Hume Dam has filled for the first time since 2016, with up to 31 gigalitres a day released from the Murray storage in the past week.
This compares to inflows of up to 64GL a day last Monday, which decreased to 18GL/day on Sunday. This Monday, the dam was 97 per cent full, holding 2,900GL.
The Murray Darling Basin Authority's (MDBA) acting chief executive Andrew Reynolds confirmed up to 31GL was being released to manage airspace.
"The flow rate will keep Murray River levels similar to what they have been in the past few days - a little above channel capacity but well below minor flood level at Albury," Mr Reynolds said last week.
"The release rate is likely to change in response to changing conditions in the catchment.
"We're actively managing Hume Dam and our river operators are working around the clock to assess new inflow and weather information and manage releases."
Mr Reynolds said their priority was keeping the dam safe, capturing and storing water, and where they could, mitigating floods, however added that the limited airspace currently available meant that the ability to mitigate high flows was limited.
"There is now a high chance of significant flooding downstream of Hume Dam if further heavy rainfall events occur. We are planning to create more airspace over the next couple of weeks," Mr Reynolds said.
"Communities should not be complacent about floods downstream of Hume Dam. When the storage is near full, large flood inflows must be passed downstream as they arrive."
There was a small rain event over the weekend, with up to seven millimetres in parts of the Hume Dam catchment.
The Bureau of Meteorology said minor flooding was continuing along the Murray River at Corowa, with the river peaking at around 5.10 metres on Sunday.
The Murray River at Albury was expected to remain below the minor flood level (4.30 metres).
While at this stage, river levels along the Murray River downstream of Corowa and along the Edward River are expected to remain below the minor flood levels.
Murray storage Dartmouth Dam was 77 per cent full on Monday, holding 2,966GL.
Meanwhile, the Menindee Lakes system has reached 100pc capacity for the first time since 2012, with 1750GL now held across the system and inflows of 18GL a day.

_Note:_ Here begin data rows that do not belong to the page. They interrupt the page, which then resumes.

First-principles data

InGaZnO₄ (amorphous, low density, 4.75 g/cm³), O atom (bonded to 2 In and 1 Ga; to 3 In and 1 Ga without the defect; 3.04 Å from the defect) at an O vacancy (charge 0; the missing O was bonded to 2 In, 1 Ga and 1 Zn; nearest metals Ga at 2.0 Å, Zn at 2.5 Å, In at 2.6 Å, In at 2.9 Å and Zn at 3.3 Å) by LAK on r2SCAN geometries (remark: such values missed their lab check; a learned potential made the glass) => quadrupole coupling C_Q of ¹⁷O 4.89 MHz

Computed values

Q: What does HSE06+D3(BJ) give for ScVO2Cl2 (Pmm2) (remark: doubtful: it includes the strain energy of another functional's geometry)?
A: The ScOCl–VOCl mixing energy (Pmmn endmembers as reference) is 18.18 meV/atom.

Q: What does LDA give for ScV3O4Cl4 (Fmm2, no. 42) (remark: doubtful: it includes the strain energy of another functional's geometry)?
A: The ScOCl–VOCl mixing energy (Pmmn endmembers as reference) is 15.58 meV/atom.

Computed values

## β-NaFeO2-type magnesium silicon nitride
r2SCAN+rVV10 results
calculated max. energy gap near EF: 4.547 eV
calculated energy gap between occupied and unoccupied states: 4.547 eV
experiment: band gap = 5.6 eV (X-ray emission and absorption)

## AgAu₃ (space group C2/m), neutral Ag vacancy (V_Ag), 36-atom cell
r2SCAN results
mean density of states in a window of roughly ±0.4 eV centred on EF: 0.276 states/eV per atom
Simulation summary

| Crystal | Space group | System | Method | Remark | Result |
|---|---|---|---|---|---|
| ScAgSnS3 | #36 | - | DFT-r2SCAN | - | volume 22.6 Å³ per atom |
| MgSbO2F | #11 | -1% uniaxial strain parallel to [001] | rVV10 | without LO-TO splitting | highest Γ-point phonon frequency 641 cm^-1 |
| Pd4Mo | #166 | using the Ta4Mo cell parameters | DFT-PBEsol | - | density of states within about 0.2 eV of the Fermi energy 0.902 states/eV per atom; free-carrier plasma energy averaged over all directions 3.278 eV; in-plane Drude plasma frequency 3.462 eV; c-axis Drude plasma frequency 2.875 eV; ρ_0λ averaged over transport directions 15.34 10⁻¹⁶ Ω m²; ab-plane ρ × λ 13.71 10⁻¹⁶ Ω m² |
| wurtzite MgTe | P63mc | -1.5% biaxial strain in the (0001) plane | PET-MAD-S 1.6 (machine-learned potential) | - | strain energy per atom 2.911 meV/atom; average in-plane normal stress (+ tensile, − compressive) -0.899 GPa |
Computed values

Q: What does DFT (PBEsol) give for SnGeO4 (space group C2/m) (on the lattice of SnSiO4)?
A: The mean distance to the nearest neighbour is 1.775 Å and the mean distance from the Ge site to its 4 nearest neighbours is 1.736 Å.

Q: What does DFT (PBEsol) give for AgCuAl (space group P3m1) (+4.5% shear strain between [1-100] and [11-20])?
A: The mean distance to the nearest neighbour is 2.583 Å, the shortest distance from Cu to its first shell of neighbours is 2.520 Å and the longest distance from Cu to its first shell of neighbours is 2.863 Å.

Task: estimate the DFT (PBEsol) result for cubic perovskite CuF3Rb (same cell size and shape as RbMnF3).
Answer: mean distance to the nearest neighbour 2.278 Å and mean distance from the Cu site to its 6 nearest neighbours 2.104 Å

Q: What does DFT (PBE) give for GeO8Si2Zr (space group P2/m, no. 10) (+2% equibiaxial strain in (100), other strain components zero)?
A: The mean distance to the nearest neighbour is 1.873 Å, the shortest distance from Si to its first shell of neighbours is 1.827 Å and the longest distance from Si to its first shell of neighbours is 1.885 Å.

Q: What does DFT (r2SCAN) give for a sheet of NbTeSe?
A: The mean distance to the nearest neighbour is 2.668 Å, the height between the outermost atoms is 3.829 Å, the lattice constant a is 3.586 Å, the lattice constant b is 6.200 Å and the mean distance from the Nb site to its 6 nearest neighbours is 2.708 Å.

Task: estimate the DFT (LDA) result for InGaAsSb (space group R3m) (+3% biaxial strain in the (0001) plane, other dimensions held).
Answer: mean distance to the nearest neighbour 2.636 Å, shortest distance from As to its first shell of neighbours 2.628 Å and longest distance from As to its first shell of neighbours 2.636 Å

Task: estimate the DFT (PBEsol) result for Ta2NbWC4 (space group R3m) (+1.5% shear strain between [1-100] and [11-20]).
Answer: mean distance to the nearest neighbour 2.191 Å, shortest distance from C to its first shell of neighbours 2.170 Å and longest distance from C to its first shell of neighbours 2.246 Å

Q: What does DFT (PBEsol) give for O8SiTi3 (space group C2/m, no. 12) (same cell size and shape as Ge3SiO8)?
A: The mean distance to the nearest neighbour is 1.809 Å and the mean distance from the Ti site to its 6 nearest neighbours is 1.908 Å.

Task: estimate the rev-vdW-DF2 result for Ge8S3Se4Te (space group Pm, no. 6) (shear strain of +4.5% between the [001] and [010] directions).
Answer: mean distance to the nearest neighbour 2.531 Å, shortest distance from Ge to its first shell of neighbours 2.436 Å and longest distance from Ge to its first shell of neighbours 2.808 Å

Task: estimate the DFT (PBE) result for B2CLaRh2 (space group I4/mmm, no. 139) (same cell size and shape as LaNi2B2C).
Answer: mean distance to the nearest neighbour 1.892 Å and mean distance from the Rh site to its 4 nearest neighbours 2.140 Å

Q: What does DFT (PBEsol) give for ordered InP0.5As0.5 (space group P3m1, no. 156) (under uniaxial strain of -1.5% in the [0001] direction, other dimensions fixed)?
A: The mean distance to the nearest neighbour is 2.557 Å, the shortest distance from In to its first shell of neighbours is 2.535 Å and the longest distance from In to its first shell of neighbours is 2.616 Å.

Task: estimate the DFT (PBE) result for MoO9Re2 (space group P4/mmm, no. 123) (+2.4% equibiaxial strain in (001), other strain components zero).
Answer: mean distance to the nearest neighbour 1.915 Å, shortest distance from Re to its first shell of neighbours 1.869 Å and longest distance from Re to its first shell of neighbours 1.945 Å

{"formula": "ordered In₀.₇₅Ga₀.₂₅Te", "sg": "I4̄2m, tetragonal", "case": "(100)-oriented surface, 12.4-Å-thick slab", "xc": "PBE", "EA [eV]": 4.63}
{"formula": "magnesium germanium diphosphide (MgGeP₂)", "sg": "I4̄2d, tetragonal", "case": "(110)-oriented surface, 8.2-Å-thick slab", "xc": "HSE06@PBE", "EA [eV]": 4.07}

DFT results

Crystal  Symmetry  System  Theory  Remark  Isotropic ⁴⁷Ti hyperfine coupling a [MHz]
rutile TiO2  P42/mnm, no. 136  O vacancy, charge +1, spin 1/2, about Cs symmetry, nucleus: Ti with 6 O at 1.99 to 2.05 Å, with the most spin  PBEsol on HSE06 geometries  hardly checked against measurements for such a metal; the defect's images may have set the spin's place; much of the isotropic part may be the PAW potential's error; its structure isn't quite that of the measured centre; the orbital term is left out, and may be large  13.4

MDBA's acting executive director river management Andrew Kremor said given the current flows in the Murray, significant releases of water were not likely to be called from the Menindee Lakes in the short term.
"Releases from the Menindee Lakes are likely to commence when flows in the Murray return to regulated conditions, which in turn depends upon future rainfall in the upper catchments of the Murray, Murrumbidgee and Goulburn systems," Mr Kremor said.